Still not working. Note: I reinstalled the library

jgrss commented 2 years ago

@willieseun Did you install the jgrss/to_raster branch and it still didn't work for you?

jgrss commented 2 years ago

Just want to be clear that PR #187 has the fix but it has not yet been merged. It needs approval by @mmann1123.

willieseun commented 2 years ago

Ok. I am using pip with git.

willieseun commented 2 years ago

I just installed the library all over again. I guess it didn't work since it hasn't been merged.

jgrss commented 2 years ago

Thanks for clarifying. If you want to test the fixes before they are merged into main.

git clone https://github.com/jgrss/geowombat.git
cd geowombat/
git fetch origin jgrss/to_raster:jgrss/to_raster
git checkout jgrss/to_raster
pip install .

Otherwise, I will ping you as soon as it is merged and there is a new release.

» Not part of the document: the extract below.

its Mo–NMe₂ bond", "lengths_at_its_top_Å": {"Mo–N, parting": 2.67}, "barrier_eV": {"r²SCAN+rVV10": 4.49, "rev-vdW-DF2": 4.89, "optB88-vdW": 4.65, "spread": "0.40 eV (9%)"}, "top_eV": {"r²SCAN+rVV10": 3.82, "rev-vdW-DF2": 4.3, "optB88-vdW": 3.64, "spread": "0.66 eV (17%)"}, "vibrations": "from the clean face and estimated", "log10_prefactor_per_second_at_250_C": 8.6, "notes_on_the_results": {"doubts": ["A constrained structure stands in for its transition state, so its rate is rough. Its final products' energy isn't known.", "Its top is a structure with its reacting bonds held at their lengths in the learned potential's saddle.", "It lay so high that DFT searched for no saddle, and the products weren't calculated.", "The search moved inhibitors by up to 2.1 Å across the face, and the energies include that. No barrier to those moves was calculated, so the layer may block more than this shows."]}}, "log10_rate_of_the_fastest_reaction_per_site_per_second": {"r²SCAN+rVV10": [-52.8, -44.1, -38.2], "rev-vdW-DF2": [-58.6, -48.8, -42.1], "optB88-vdW": [-50.7, -42.4, -36.8], "spread": [7.9, 6.4, 5.3]}, "other_reactions": [{"equation": "[C₄H₇O]* + Mo(NtBu)₂(NMe₂)₂ → NMe₂* + [C₄H₇O]Mo(NtBu)₂(NMe₂)*, where the inhibitor's group is in square brackets", "doubts": ["Some of these results are doubtful; see the notes after them."], "r²SCAN+rVV10": {"top_eV": 5.05}, "notes_on_the_results": {"doubts": ["Its top is a constrained structure, and no saddle.", "Its top is a structure with its reacting bonds held where the learned potential's scan along them was highest.", "It lay so high that DFT searched for no saddle, and the products weren't calculated."]}}]}, "Al₂O₃": "It wasn't calculated, since this layer stays at none of these temperatures, by any of the methods."}, "precursor_on_a_layer_with_one_molecule_missing": {"TiN(100)": {"cell": "1.78 nm², with 268 atoms in the slab and its layer, 2×2 k-points and a cutoff of 540 eV", "not_searched": ["The clean face's reaction Mo(NtBu)₂(NMe₂)₂ → C₁₂H₂₉MoN₄* + H*, by C–H scission, with the H going to the face's N wasn't searched here."], "whole_molecule": {"held_by": "no bond or hydrogen bond, going by distances", "shortest_distances_Å": {"its Mo to an inhibitor's H": 3.34}, "height_of_its_Mo_above_the_undisturbed_layer's_highest_heavy_atom_Å": 2.3, "bader_charge_of_the_bound_molecule_e": 0.01, "binding_energy_eV": {"r²SCAN+rVV10": -0.83, "rev-vdW-DF2": -0.66, "optB88-vdW": -1.08, "spread": "0.42 eV (51%)"}, "vibrations": "estimated", "desorption": {"log10_prefactor_per_second_at_250_C": 19.7, "log10_rate_constant_per_second": {"r²SCAN+rVV10": [11.1, 12.8, "at once"], "rev-vdW-DF2": ["at once", "at once", "at once"], "optB88-vdW": [8.2, 10.4, 11.9]}}}, "fastest_reaction_by_r²SCAN+rVV10_at_250_C": {"equation": "[C₄H₇O]* + Mo(NtBu)₂(NMe₂)₂ → NMe₂* + [C₄H₇O]Mo(NtBu)₂(NMe₂)*, where the inhibitor's group is in square brackets", "doubts": ["Some of these results are doubtful; see the notes after them."], "sort": "an attack at the O that anchors the inhibitor, with a ligand going to the face's Ti", "lengths_at_its_top_Å": {"Mo–N, parting": 2.56, "Mo–O, forming": 3.09, "N–Ti, forming": 2.43}, "barrier_eV": {"r²SCAN+rVV10": 2.09, "rev-vdW-DF2": 2.53, "optB88-vdW": 2.32, "spread": "0.44 eV (21%)"}, "top_eV": {"r²SCAN+rVV10": 1.26, "rev-vdW-DF2": 1.87, "optB88-vdW": 1.25, "spread": "0.62 eV (49%)"}, "reaction_energy_eV": {"r²SCAN+rVV10": -0.17, "rev-vdW-DF2": 0.11, "optB88-vdW": -0.44, "spread": "0.55 eV (324%)"}, "vibrations": "estimated", "log10_prefactor_per_second_at_250_C": 8.6, "notes_on_the_results": {"doubts": ["Its saddle wasn't followed down to the reactants and the products.", "Its product is a neutral MoC₁₄H₃₁N₃O with no bond to the face or the layer, which could desorb. That wasn't calculated, so the rate is that of making it, and not of anything's staying.", "Other bonds changed too, or an inhibitor was pushed up, and the energies include that."]}}, "log10_rate_of_the_fastest_reaction_per_site_per_second": {"r²SCAN+rVV10": [-22.4, -19.5, -17.8], "rev-vdW-DF2": [-29.3, -25.3, -22.4], "optB88-vdW": [-22.2, -19.4, -17.4], "spread": [7.1, 5.9, 5.0]}, "other_reactions": [{"equation": "Mo(NtBu)₂(NMe₂)₂ → Mo(NtBu)₂(NMe₂)* + NMe₂*", "doubts": ["Some of these results are doubtful; see the notes after them."], "r²SCAN+rVV10": {"top_eV": 1.33, "reaction_energy_eV": 0.19}, "notes_on_the_results": {"doubts": ["At 250 °C its product mostly falls back.", "Its saddle wasn't followed down to the reactants and the products.", "Its product has a MoC₁₀H₂₄N₃ with no bond to the face or the layer. Whether that would stay wasn't calculated."]}}]}, "Al₂O₃": "It wasn't calculated, since this layer stays at none of these temperatures, by any of the methods."}, "comparison": {"about": "These are calculated steps on ideal slabs, and no forecast of whether or where a film grows, even where the methods agree. A rule that we built on such steps called 22 of 50 published cases of selective deposition rightly (44%), where always saying “no selectivity” gets 25. What follows comes from the same states as the rates above. The precursor's uptake is how often an empty site gains it for at least a second. Where the bound molecule stays that long, every collision is assumed to count, less any that a calculated saddle before that state turns back. Otherwise it's the collisions times the chance of its likeliest reaction that leaves its central atom there. It has a range where a product can fall back or carry that atom off, or where the whole molecule, if it ignored its neighbours, would fill most sites but leaves within a second, as the further step that uses that state up takes a second or no time. By our own criterion the inhibitor stays where a lone molecule takes the layer's form within 100 s at 100 Pa, and then can't return to the gas within a second. A form that loses an H to a metal, or an acidic one to a bare metallic nitride's N or a metal's adsorbed O (whose hop to the metal is assumed), stays instead unless it's over 0.2 eV uphill in free energy, with that H adsorbed or gone as H₂ at 0.1 Pa, and always where we lack the H's energy. The layer is then taken to be complete, unless heat removes one of its molecules, or takes one over the top of a scission on a metal, within a second, which may only thin it, and the precursor then has no rate. Where no form stays the surface is taken to be clean, and where only another form does, whose layer wasn't calculated, the precursor has no rate. A layer is full by our own cut-off on what a further molecule gains, and a missing molecule's site is as it was before the inhibitor came. Further bonds, cross-links and reactions of a molecule's leftover ligands are left out, and only a few sorts of loss were searched.", "the_inhibitor's_fate": {"TiN(100)": {"note": "These leave out its decomposition, which has no calculated rate.", "r²SCAN+rVV10": ["stays unless it decomposes", "stays unless it decomposes", "stays unless it decomposes"], "rev-vdW-DF2": ["stays unless it decomposes", "stays unless it decomposes", "stays unless it decomposes"], "optB88-vdW": ["stays unless it decomposes", "stays unless it decomposes", "stays unless it decomposes"]}, "Al₂O₃": {"r²SCAN+rVV10": ["doesn't stay", "doesn't stay", "doesn't stay"], "rev-vdW-DF2": ["doesn't stay", "doesn't stay", "doesn't stay"], "optB88-vdW": ["doesn't stay", "doesn't stay", "doesn't stay"], "HSE06-D3(BJ)": ["doesn't stay", "doesn't stay", "doesn't stay"], "ωB97M-V": ["doesn't stay", "doesn't stay", "doesn't stay"]}}, "log10_of_the_precursor's_uptake_on_TiN(100)_over_that_on_Al₂O₃": {"without the inhibitor": {"r²SCAN+rVV10": [0.0, 0.0, 0.6], "rev-vdW-DF2": [0.2, "0.3 to 1.6", "1.8 to 2.8"], "optB88-vdW": [0.0, 0.0, 0.2], "spread": [0.2, 1.6, 2.6]}, "with a full layer wherever the inhibitor stays": {"r²SCAN+rVV10": [-57.0, -48.2, -41.7], "rev-vdW-DF2": [-62.6, "-52.6 to -51.3", "-44.4 to -43.3"], "optB88-vdW": [-54.9, -46.5, -40.7], "spread": [7.7, 6.1, 3.7]}, "with one molecule missing from each such layer": {"r²SCAN+rVV10": [-27.3, "-25.0 to -23.6", "-24.0 to -21.0"], "rev-vdW-DF2": [-33.3, "-29.5 to -28.2", "-26.8 to -23.5"], "optB88-vdW": [-26.5, -24.2, "-23.7 to -21.3"], "spread": [6.8, 5.3, 3.1]}}, "at_250_C": {"the inhibitor": "By r²SCAN+rVV10, on TiN(100) the inhibitor stays unless it decomposes, and on Al₂O₃ it doesn't stay. On TiN(100) the inhibitor stays only if the H that it loses is carried off. On TiN(100) no rate is given for the layer's loss by heat or H₂. On Al₂O₃ the inhibitor might stay by a reaction that was only partly calculated.", "without the inhibitor": "By r²SCAN+rVV10, on TiN(100) the precursor binds by 4.4 eV and stays, and is assumed to be taken up at every collision, which is an upper limit, as any barrier on its way in is left out. On Al₂O₃ the precursor is taken up by reacting (O–H* + Mo(NtBu)₂(NMe₂)₂ → O–Mo(NtBu)₂(NMe₂)* + HNMe₂ (one of its paths)), at about 10^4 s⁻¹. Its calculated uptake is within tenfold on the two by r²SCAN+rVV10 and optB88-vdW, but left undecided between the two by rev-vdW-DF2. It's over 1 s⁻¹ on both by all 3 methods.", "with a full layer wherever the inhibitor stays": "By r²SCAN+rVV10, on TiN(100) the precursor is taken up by reacting (Mo(NtBu)₂(NMe₂)₂ → Mo(NtBu)₂(NMe₂)* + NMe₂*), at under 10^-10 s⁻¹. On TiN(100) the inhibitors move aside by up to 2.1 Å, with no barrier calculated for that, so the layer may block more than this. On TiN(100) some sorts of reaction weren't searched, and could be faster. On Al₂O₃ the precursor is taken up by reacting (O–H* + Mo(NtBu)₂(NMe₂)₂ → O–Mo(NtBu)₂(NMe₂)* + HNMe₂ (one of its paths)), at about 10^4 s⁻¹. Its calculated uptake is at least tenfold faster on Al₂O₃ by all 3 methods.", "with one molecule missing from each such layer": "By r²SCAN+rVV10, on TiN(100) the precursor is taken up by reacting (Mo(NtBu)₂(NMe₂)₂ → Mo(NtBu)₂(NMe₂)* + NMe₂*), at under 10^-10 s⁻¹. On TiN(100) part of that reaction's way has no calculated top, so the rate may be too high. On TiN(100) some sorts of reaction weren't searched, and could be faster. On Al₂O₃ the precursor is taken up by reacting (O–H* + Mo(NtBu)₂(NMe₂)₂ → O–Mo(NtBu)₂(NMe₂)* + HNMe₂ (one of its paths)), at about 10^4 s⁻¹. Its calculated uptake is at least tenfold faster on Al₂O₃ by all 3 methods."}}, "run_times": {"about": "Measured hours of all the calculations that this pair draws on, most of which other records share. A card is a GPU.", "programs": ["dft", "dft", "PET-MAD-S 1.6.0", "dft-python", "simple-dftd3 1.7"], "r²SCAN+rVV10": {"core_hours": 2767.88}, "rev-vdW-DF2": {"core_hours": 242.29}, "optB88-vdW": {"core_hours": 203.0}, "HSE06-D3(BJ)": {"core_hours": 6.02, "card_hours": 0.18}, "ωB97M-V": {"core_hours": 27.4, "card_hours": 0.51}, "searches, and other runs": {"core_hours": 1194.15, "card_hours": 0.42}}}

jgrss commented 2 years ago

v1.11.4 has the fix

willieseun commented 2 years ago

Alright

willieseun commented 2 years ago

I can confirm it works now. Thanks for your help.

pjhav commented 2 years ago

Sorry for the delay, I have been on holidays. Everything is working now, thank you!

For future reference, I did have to sel(band=["B2","B3"]) to make it work., which I don't think was in the docs.